**Document extract**
......

There are about 130,000 students currently attending the 51 colleges of higher education in England and Wales, studying everything from dance to nautical engineering. Each college recruits and teaches its own students, but its degrees are generally 'validated' (checked for quality) and awarded by the nearest university.

So, for example, students who spend three years at Chester College will graduate with degrees from Liverpool University; those who go to Roehampton Institute can tell employers they have degrees from the University of Surrey. The system has not prevented the colleges sometimes being the last resort of students who fail to get places elsewhere. But it has given those students a guarantee of standards, and prestige.

Now, however, the colleges fear the transformation of the polytechnics into universities will put them at a further disadvantage in the eyes of students and employers. Their solution is to change their name too: to university colleges. So far the Government has been unimpressed with the idea. But, says Miranda Bell, deputy director of Edge Hill College in Lancashire, the name would demonstrate that the colleges were different but equal.

'It is partly true that we are taking other people's rejects; but we pride ourselves on how well they do,' she argues. 'The colleges are generally smaller than the polytechnics and universities, and they have a more supportive ethos. They take more mature students and students from wider backgrounds than the universities, and fewer students drop out.'

While that is true overall, individual colleges vary just as much in size, location, academic profile and atmosphere as do universities. From Charlotte Mason College in Ambleside, with 670 full-time students - almost all doing teacher training - to Nene College, Northampton, with 4,300 full-time students, is a wide gap indeed.

So what can you do at a college? The answer is, pretty much everything you can do at university: high technology; business studies; music; law; nursing; surveying; French; photography; environmental studies; and a lot more, too.

Quite a few colleges were founded by churches, because of their involvement in education. In some of these teacher training does still predominate, but others have expanded their programme while keeping a distinctive ethos. St Martin's, Lancashire, for example, offers a BA in religious studies, another in social ethics, and has a third in Christian ministry planned. Newman and Westhill, combined Catholic and Free church colleges in Birmingham, offer courses in applied theology, counselling, and Islam.

......

**Task list**
(a) In the text on colleges of higher education, what new name do the colleges want to adopt?
(b) List every course subject that the text on colleges of higher education says Newman and Westhill offer.

**Records shown**
......

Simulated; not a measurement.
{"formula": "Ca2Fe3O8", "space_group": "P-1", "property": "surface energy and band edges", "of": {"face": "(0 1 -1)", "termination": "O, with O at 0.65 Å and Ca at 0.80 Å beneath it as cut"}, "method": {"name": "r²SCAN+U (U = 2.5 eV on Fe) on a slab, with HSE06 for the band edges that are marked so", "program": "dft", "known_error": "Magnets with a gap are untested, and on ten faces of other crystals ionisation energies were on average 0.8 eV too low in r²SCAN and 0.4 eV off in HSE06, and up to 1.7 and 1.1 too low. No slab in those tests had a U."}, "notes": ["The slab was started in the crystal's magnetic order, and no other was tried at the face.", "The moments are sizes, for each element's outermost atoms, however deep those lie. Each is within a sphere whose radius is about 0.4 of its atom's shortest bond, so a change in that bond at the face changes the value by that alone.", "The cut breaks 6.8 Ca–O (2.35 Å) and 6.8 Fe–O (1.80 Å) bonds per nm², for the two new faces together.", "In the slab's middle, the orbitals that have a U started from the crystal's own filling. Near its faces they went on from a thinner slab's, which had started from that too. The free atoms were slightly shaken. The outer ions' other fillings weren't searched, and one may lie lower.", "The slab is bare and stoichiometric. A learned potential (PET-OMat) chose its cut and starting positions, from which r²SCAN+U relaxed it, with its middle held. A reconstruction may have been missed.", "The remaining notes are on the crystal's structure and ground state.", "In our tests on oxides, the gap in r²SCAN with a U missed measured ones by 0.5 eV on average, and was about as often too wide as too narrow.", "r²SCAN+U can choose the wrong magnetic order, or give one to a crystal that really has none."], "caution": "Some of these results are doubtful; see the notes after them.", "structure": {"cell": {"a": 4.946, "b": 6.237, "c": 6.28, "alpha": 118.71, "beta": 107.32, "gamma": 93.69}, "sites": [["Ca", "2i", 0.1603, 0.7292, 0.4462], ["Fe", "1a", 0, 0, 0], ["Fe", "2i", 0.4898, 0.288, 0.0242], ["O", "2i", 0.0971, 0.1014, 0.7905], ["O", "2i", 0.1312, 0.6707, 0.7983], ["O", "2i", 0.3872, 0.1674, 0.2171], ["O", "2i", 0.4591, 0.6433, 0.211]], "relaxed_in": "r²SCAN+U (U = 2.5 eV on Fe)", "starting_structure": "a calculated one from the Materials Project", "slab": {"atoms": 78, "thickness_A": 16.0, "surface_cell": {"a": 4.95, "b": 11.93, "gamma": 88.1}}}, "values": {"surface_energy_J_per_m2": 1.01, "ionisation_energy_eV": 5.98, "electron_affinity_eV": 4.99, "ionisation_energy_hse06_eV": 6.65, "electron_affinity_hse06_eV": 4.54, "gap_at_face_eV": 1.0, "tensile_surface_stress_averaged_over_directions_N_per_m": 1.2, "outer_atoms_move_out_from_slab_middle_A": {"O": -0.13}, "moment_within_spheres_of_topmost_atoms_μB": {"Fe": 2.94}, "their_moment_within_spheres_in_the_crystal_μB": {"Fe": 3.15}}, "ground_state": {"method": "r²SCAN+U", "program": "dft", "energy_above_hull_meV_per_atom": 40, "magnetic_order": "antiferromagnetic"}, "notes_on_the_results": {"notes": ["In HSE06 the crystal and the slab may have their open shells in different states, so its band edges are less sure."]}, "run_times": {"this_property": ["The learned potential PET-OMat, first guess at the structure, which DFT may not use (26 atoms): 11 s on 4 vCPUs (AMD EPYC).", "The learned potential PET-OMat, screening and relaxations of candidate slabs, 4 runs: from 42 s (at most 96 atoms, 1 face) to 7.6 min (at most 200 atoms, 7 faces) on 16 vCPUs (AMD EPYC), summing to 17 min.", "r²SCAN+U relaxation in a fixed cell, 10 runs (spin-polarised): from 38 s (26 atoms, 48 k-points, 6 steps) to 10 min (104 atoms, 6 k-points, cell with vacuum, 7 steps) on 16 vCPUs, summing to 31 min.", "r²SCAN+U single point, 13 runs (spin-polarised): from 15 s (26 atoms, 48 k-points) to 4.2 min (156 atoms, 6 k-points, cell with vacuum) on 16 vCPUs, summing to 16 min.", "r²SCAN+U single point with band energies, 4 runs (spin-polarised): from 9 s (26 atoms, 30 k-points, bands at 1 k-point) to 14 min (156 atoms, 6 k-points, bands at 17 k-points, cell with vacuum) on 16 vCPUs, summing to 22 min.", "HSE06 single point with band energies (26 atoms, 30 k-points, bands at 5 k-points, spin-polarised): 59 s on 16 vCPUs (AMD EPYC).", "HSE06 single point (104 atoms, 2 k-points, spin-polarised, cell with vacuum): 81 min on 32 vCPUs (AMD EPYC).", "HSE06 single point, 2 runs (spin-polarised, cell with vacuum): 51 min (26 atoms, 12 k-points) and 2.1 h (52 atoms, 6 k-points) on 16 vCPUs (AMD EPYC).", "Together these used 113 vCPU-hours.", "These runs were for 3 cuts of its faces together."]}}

......

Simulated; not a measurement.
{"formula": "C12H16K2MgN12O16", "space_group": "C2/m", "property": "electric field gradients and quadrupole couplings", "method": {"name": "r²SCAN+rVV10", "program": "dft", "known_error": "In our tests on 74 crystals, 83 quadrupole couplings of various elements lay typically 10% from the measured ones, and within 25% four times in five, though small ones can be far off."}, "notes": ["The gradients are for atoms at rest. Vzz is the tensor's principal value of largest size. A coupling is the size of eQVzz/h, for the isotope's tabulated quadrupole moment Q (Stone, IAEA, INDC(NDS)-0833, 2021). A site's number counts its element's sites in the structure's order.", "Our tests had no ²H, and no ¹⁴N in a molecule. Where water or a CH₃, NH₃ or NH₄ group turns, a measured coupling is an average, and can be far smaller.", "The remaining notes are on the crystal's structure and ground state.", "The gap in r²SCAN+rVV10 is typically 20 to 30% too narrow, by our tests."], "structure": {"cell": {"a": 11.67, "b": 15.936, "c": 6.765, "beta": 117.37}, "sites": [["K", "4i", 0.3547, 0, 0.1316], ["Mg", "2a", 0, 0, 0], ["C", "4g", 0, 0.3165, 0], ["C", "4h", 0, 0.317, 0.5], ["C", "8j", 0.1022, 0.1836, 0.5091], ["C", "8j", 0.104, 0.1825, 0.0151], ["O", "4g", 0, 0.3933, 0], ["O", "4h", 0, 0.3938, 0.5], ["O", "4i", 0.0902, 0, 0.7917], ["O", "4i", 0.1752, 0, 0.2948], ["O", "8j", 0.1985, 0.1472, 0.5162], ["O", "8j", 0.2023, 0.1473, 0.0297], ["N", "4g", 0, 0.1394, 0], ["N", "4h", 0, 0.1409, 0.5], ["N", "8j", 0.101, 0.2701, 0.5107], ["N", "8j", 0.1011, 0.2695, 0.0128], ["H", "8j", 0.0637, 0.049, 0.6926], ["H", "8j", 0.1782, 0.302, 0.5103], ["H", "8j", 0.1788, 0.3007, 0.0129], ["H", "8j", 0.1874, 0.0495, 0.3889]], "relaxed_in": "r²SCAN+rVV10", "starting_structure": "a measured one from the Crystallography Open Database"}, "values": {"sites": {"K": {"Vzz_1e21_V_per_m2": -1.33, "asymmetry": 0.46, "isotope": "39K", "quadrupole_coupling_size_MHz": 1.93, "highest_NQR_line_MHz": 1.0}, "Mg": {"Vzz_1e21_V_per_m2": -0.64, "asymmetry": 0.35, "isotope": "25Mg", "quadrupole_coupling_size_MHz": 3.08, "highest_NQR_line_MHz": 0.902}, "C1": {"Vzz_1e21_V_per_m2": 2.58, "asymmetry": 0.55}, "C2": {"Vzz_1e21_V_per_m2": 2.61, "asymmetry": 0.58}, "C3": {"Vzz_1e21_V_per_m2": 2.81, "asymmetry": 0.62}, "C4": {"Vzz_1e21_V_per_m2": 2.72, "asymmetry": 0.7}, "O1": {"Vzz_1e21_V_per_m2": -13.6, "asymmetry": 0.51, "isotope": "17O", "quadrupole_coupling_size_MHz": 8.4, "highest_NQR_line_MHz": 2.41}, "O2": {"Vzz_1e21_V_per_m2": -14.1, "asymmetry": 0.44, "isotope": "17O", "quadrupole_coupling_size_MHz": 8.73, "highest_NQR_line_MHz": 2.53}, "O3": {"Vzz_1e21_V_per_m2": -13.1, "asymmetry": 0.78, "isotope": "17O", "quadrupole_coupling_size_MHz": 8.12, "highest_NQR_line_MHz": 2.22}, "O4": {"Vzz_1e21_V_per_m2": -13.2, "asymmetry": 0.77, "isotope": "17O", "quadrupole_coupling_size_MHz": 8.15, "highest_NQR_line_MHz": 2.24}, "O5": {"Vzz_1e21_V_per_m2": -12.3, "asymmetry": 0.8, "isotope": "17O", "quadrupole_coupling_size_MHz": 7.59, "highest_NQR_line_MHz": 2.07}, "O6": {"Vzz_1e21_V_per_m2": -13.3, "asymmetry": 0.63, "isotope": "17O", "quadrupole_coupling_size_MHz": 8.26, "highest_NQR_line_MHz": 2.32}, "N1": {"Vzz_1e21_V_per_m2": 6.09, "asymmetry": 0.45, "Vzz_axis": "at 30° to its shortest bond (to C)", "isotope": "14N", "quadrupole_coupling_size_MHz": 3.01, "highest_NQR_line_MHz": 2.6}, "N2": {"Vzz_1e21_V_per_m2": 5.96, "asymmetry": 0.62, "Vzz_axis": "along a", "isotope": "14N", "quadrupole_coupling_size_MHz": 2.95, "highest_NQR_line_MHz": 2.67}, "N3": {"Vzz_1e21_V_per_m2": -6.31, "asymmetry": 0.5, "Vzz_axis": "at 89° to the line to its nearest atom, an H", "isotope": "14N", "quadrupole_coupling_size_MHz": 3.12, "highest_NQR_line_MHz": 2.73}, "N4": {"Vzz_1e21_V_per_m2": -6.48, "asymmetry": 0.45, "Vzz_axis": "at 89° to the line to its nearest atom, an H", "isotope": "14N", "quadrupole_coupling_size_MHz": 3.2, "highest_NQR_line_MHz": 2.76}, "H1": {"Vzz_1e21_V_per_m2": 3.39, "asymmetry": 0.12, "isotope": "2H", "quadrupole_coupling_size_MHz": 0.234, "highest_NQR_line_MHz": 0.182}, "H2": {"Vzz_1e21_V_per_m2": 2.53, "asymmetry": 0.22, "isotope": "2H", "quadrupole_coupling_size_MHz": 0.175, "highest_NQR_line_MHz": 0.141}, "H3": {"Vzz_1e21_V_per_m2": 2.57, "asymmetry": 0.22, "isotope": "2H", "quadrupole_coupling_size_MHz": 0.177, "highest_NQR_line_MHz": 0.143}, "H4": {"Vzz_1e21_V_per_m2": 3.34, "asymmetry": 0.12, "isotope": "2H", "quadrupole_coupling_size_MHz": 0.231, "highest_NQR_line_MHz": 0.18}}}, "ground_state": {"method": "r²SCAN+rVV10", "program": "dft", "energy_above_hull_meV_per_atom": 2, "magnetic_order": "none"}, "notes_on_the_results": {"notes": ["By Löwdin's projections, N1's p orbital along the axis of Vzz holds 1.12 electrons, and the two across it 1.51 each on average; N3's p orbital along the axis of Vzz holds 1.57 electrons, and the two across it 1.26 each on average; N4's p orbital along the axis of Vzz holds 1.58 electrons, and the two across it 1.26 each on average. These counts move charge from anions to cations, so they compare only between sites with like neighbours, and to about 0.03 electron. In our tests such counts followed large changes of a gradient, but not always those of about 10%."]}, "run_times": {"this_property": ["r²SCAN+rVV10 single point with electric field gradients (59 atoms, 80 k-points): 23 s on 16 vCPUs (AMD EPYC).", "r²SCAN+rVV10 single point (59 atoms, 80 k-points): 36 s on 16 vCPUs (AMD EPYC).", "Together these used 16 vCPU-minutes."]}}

......

**Answers for the tasks**
(a) University colleges.

(b) Applied theology, counselling, and Islam.